Publishing.
One toggle, one boolean, instant effect. Here's exactly what it does.
Draft versus live
Every account has a single switch: Site is DRAFT or Site is LIVE, visible at the top of the Files tab. New accounts start in draft.
While a site is in draft, visiting username.myjay.net
shows a generic "nothing here yet" page, regardless of how many files
you've uploaded. Flip the toggle to live and the exact same files
become reachable at that address immediately.
What flipping the toggle actually changes
One value in the platform's database: whether your site is published. That's the entire mechanism. There's no build, no deploy, no queue, no propagation delay.
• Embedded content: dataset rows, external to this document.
Simulation summary

formula	symmetry	case	method	remark	result	measured
B2 SiRu	-	-	GGA-PBE	-	average DOS within approximately ±0.4 eV of the Fermi level 0.171 states/eV per atom	-
rock-salt CaSe	Fm-3m	at 4 GPa	PET-OMAD-S (machine-learned potential)	-	polycrystalline longitudinal sound velocity 5.304 km/s; shear sound speed (polycrystalline) 3.005 km/s; Debye characteristic temperature from elastic data 347.1 K	-
rhombohedral InAg2	R-3m	-	MACE-MPA-0 (machine-learned potential)	-	enthalpy of formation 0.02 eV atom⁻¹	-
ZnTe	-	+1.6% biaxial strain parallel to (001), zero out-of-plane strain	PBE+D3(BJ)	-	lowest zone-centre optic mode frequency (negative when imaginary) 186.2 1/cm	-
RuCuAl	F-43m	-	PET-OMAD-S (machine-learned potential)	-	arithmetic mean of the Voigt and Reuss shear moduli 18.52 GPa; Hill-averaged Young's modulus 53.50 GPa; elastic modulus C11 179.0 GPa; elastic modulus C12 152.4 GPa; elastic modulus C44 23.14 GPa; Poisson's ratio (Hill) 0.445	-
TaVN	P3m1	-	GGA-PBEsol	-	electron-phonon resistivity at 300 K 14.6 μΩ-cm	-
Sc2BC2	I4/mmm	-	r²SCAN	-	mean atomic volume 11.8 Å³/atom	-
CuAl2-type Cr2B	-	-	GGA-PBEsol	-	mean atomic volume 9.1 Å³/atom	volume 9.67 Å³/atom (diffraction)
cubic RuTaSb	F-43m	-	GGA-PBEsol	-	polycrystalline longitudinal sound velocity 5.034 km/s; shear sound speed (polycrystalline) 2.549 km/s; Debye characteristic temperature from elastic data 318.0 K	-
calcite-type ScBO3	-	-	GGA-PBEsol	-	lowest zone-centre optic mode frequency (negative when imaginary) 175.2 1/cm; directionally averaged lattice thermal conductivity κL at room temperature 15.15 W m-1 K-1; lattice contribution to the thermal conductivity normal to the c axis at room temperature 15.68 W m-1 K-1; lattice thermal conductivity parallel to c (300 K) 14.08 W m-1 K-1; average lattice thermal conductivity of the isotopically pure crystal at room temperature 15.28 W m-1 K-1	thermal conductivity 23 W/(m K) (along c, 300 K, absolute steady-state longitudinal heat flow)
α-Mg3Sb2	-	-2% axial strain in the [11-20] direction	MACE-MPA-0 (machine-learned potential)	-	strain energy Es 1.477 meV atom⁻¹; longitudinal stress in uniaxial tension (+) or compression (−) -0.884 GPa	-
A15 IrV3	-	-	GGA-PBE	-	average DOS within approximately ±0.2 eV of the Fermi level 0.661 states/eV per atom	-
α-Bi2Mg3	P-3m1	-	GGA-PBEsol	-	elastic modulus C44 13.82 GPa; Poisson's ratio (Hill) 0.330; polycrystalline longitudinal sound velocity 3.210 km/s; shear sound speed (polycrystalline) 1.619 km/s; Debye characteristic temperature from elastic data 178.9 K	longitudinal speed of sound 3.12 km/s (polycrystal, resonant ultrasound spectroscopy), transverse speed of sound 1.52 km/s, Debye temperature 175 K (single crystal, calorimetric, T^3 term of low-temperature heat capacity)
c-BN	-	+1.2% axial strain in the [001] direction	PET-OMat-S (machine-learned potential)	-	strain energy Es 1.665 meV atom⁻¹; longitudinal stress in uniaxial tension (+) or compression (−) 7.878 GPa	-
rock-salt SrSe	Fm-3m	-	GGA-PBEsol	-	mean atomic volume 29.7 Å³/atom	volume 30.23 Å³/atom (diffraction)
rutile-type SiO2	-	+1% axial strain in the [110] direction	non-SCC DFTB (tight binding)	-	strain energy Es 1.437 meV atom⁻¹; longitudinal stress in uniaxial tension (+) or compression (−) 6.077 GPa	-
tetragonal NbTiC2	P4/mmm	-	GGA-PBE	-	average DOS within approximately ±0.4 eV of the Fermi level 0.322 states/eV per atom; ΔE_mix vs. Fm-3m TiC and Fm-3m NbC -31.91 meV atom⁻¹	-
trigonal Al2GaP2As	P3m1	+1% equibiaxial strain in (0001)	GGA-PBEsol	-	lattice constant a 3.951 Å; lattice parameter c 9.528 Å; theoretical density 3.360 g/cc; average nearest-neighbor distance 2.385 Å; smallest first-neighbour distance of aluminum 2.368 Å; distance from Al to its farthest first-shell neighbor 2.434 Å	-
cubic CdZn3S4	P-43m	-	PET-OMAD-S (machine-learned potential)	-	B0 71 GPa	-
trigonal Zr2HfC2N	P3m1	-	GGA-PBEsol	-	B0 250 GPa	-
tetragonal ZrTiC2	I41/amd	-	PET-MAD-S 1.6 (machine-learned potential)	-	elastic modulus C44 147.8 GPa; Poisson's ratio (Hill) 0.199; polycrystalline longitudinal sound velocity 8.667 km/s; shear sound speed (polycrystalline) 5.314 km/s; Debye characteristic temperature from elastic data 767.9 K	-
H-phase AlTi2N	-	-3% biaxial strain parallel to (0001), zero out-of-plane strain	GGA-PBEsol	-	average DOS within approximately ±0.2 eV of the Fermi level 0.435 states/eV per atom; strain energy Es 31.79 meV atom⁻¹; mean in-plane stress σ∥ (positive = tensile) -14.13 GPa	-
hexagonal MgSrSi	P-6m2	-	PET-MAD-S 1.6 (machine-learned potential)	without LO-TO splitting	maximum zone-center phonon frequency (no LO-TO splitting) 335 1/cm	-
tetragonal LiKTe	P4/nmm	-	PET-OMAD-S (machine-learned potential)	-	mean atomic volume 29.0 Å³/atom	volume 30.12 Å³/atom (diffraction)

The very next request to your subdomain sees the new state.
What it doesn't change
- Your files. Unpublishing doesn't delete or hide anything from you, it only affects what the public can see.
- Your access to the dashboard. You can keep editing, uploading, and deleting files while unpublished, exactly as while published.
- Your storage usage. Files count against your quota whether the site is published or not.
In other words: draft mode is a way to work on your site privately before showing it to anyone, or to take it offline temporarily without losing anything. Going back and forth between draft and live as many times as you want has no downside.
Why you might stay in draft
Some people upload everything first and only flip to live once it looks right. Others publish immediately and edit live. Both are fine, there's no difference in how the platform treats a site that's edited publicly versus one drafted privately first.